Steven L. Martin: Well, then the obvious question is, has it been amended?
Patrick Schafer: It had to run in place for a certain period of time. And when we go and reset that, we will reset it with a new — with a — with all the facts and circumstances in place when we think about that.
Steven L. Martin: Okay.
Patrick Schafer: Yes. Steve, I’ll just — we normally do it like one quarter at a time and then we have the earnings and we put in place a new one for the next quarter. So it’s a quarterly program that we put in place. So I didn’t mean to be, like, evasive, Steve. The answer is yes. Now, when we put in place a new program for this quarter, we’ll factor in the fact that our leverage is where it is and our liquidity is where it is, as opposed to when we put in place at the beginning of the last quarter.
Steven L. Martin: Okay. And you only really have two more equity positions of size. Any thoughts or any view as to the repayments on those? Is there anything on the horizon that you can’t mention by name but might be in the works?

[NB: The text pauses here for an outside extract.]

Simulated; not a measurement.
{"formula": "YB3O6", "space_group": "Pca2_1", "property": "Bader charges", "method": {"name": "r²SCAN, with Bader's analysis of the density", "program": "our DFT code", "known_error": "In our tests on over 100 crystals, our DFT code's and VASP's mean charges of an element differed by 0.01 e in the median, and by about 0.3 e at most, in perchlorates, where our DFT code's match a calculation with all the electrons."}, "notes": ["Sites are numbered by element in the order of the structure's list, and are given only where an element's atoms differ by 0.05 e or more.", "A Bader charge is not an oxidation state: in a salt it's usually smaller, and in an alloy it also counts how the atoms share the space.", "Our own script averages the atoms' charges, and gives any maximum of the density on a bond between two like atoms of a non-metal or metalloid to those atoms.", "The remaining notes are on the crystal's structure and ground state.", "The gap in r²SCAN is typically 20 to 30% too narrow, by our tests."], "structure": {"cell": {"a": 18.208, "b": 4.387, "c": 4.231}, "sites": [["Y", "4a", 0.1646, 0.1899, 0], ["B", "4a", 0.0014, 0.8239, 0.0903], ["B", "4a", 0.074, 0.6722, 0.5634], ["B", "4a", 0.2126, 0.6505, 0.5191], ["O", "4a", 0.0152, 0.8651, 0.7316], ["O", "4a", 0.0629, 0.3557, 0.651], ["O", "4a", 0.069, 0.7278, 0.2263], ["O", "4a", 0.1458, 0.771, 0.6703], ["O", "4a", 0.2093, 0.3216, 0.5137], ["O", "4a", 0.2224, 0.7623, 0.1973]], "relaxed_in": "r²SCAN", "starting_structure": "a calculated one from the Alexandria database"}, "values": {"mean_charges_e": {"Y": 2.33, "B": 2.44, "O": -1.61}, "charges_of_unlike_sites_e": {"O1": -1.63, "O2": -1.63, "O3": -1.64, "O4": -1.61, "O5": -1.52, "O6": -1.6}, "mean_basin_volumes_Å3": {"Y": 12.9, "B": 1.1, "O": 11.4}}, "ground_state": {"method": "r²SCAN", "program": "our DFT code", "energy_above_hull_meV_per_atom": 18, "magnetic_order": "none"}, "notes_on_the_results": {"notes": ["The remaining notes are on the crystal's structure and ground state.", "The crystal lies 18 meV per atom above another structure of this formula, one built by analogy in space group Pbcn."]}, "run_times": {"this_property": ["Our DFT code, r²SCAN single point with Bader charges (40 atoms, 140 k-points): 32 s on 16 vCPUs (AMD EPYC)."]}}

Patrick Schafer: I think I’ll sort of repeat what I’ve done for the last couple quarters, which is I think this is a decent market for companies to try and go out and execute an M&A strategy. I think for both of those large positions, I think our sense is that they’ve been held by the respective owners for a long enough period of time that we think it would make sense for them to go and execute on some sort of M&A transaction. But we obviously don’t control either of those scenarios. But again, I would say that this feels like a fairly favorable market to be looking for exits for equity positions.
Operator: And that concludes the Q&A session. I would like to turn the call over back to Mr. Ted Goldthorpe for any closing remarks.
Ted Goldthorpe: Great. Well, thank you very much for everyone joining us today, and we look forward to seeing you again in a few weeks during our investor luncheon scheduled for December 12. Thank you so much and happy early Thanksgiving.
Operator: That concludes today’s meeting. Thank you for participation. You may now disconnect.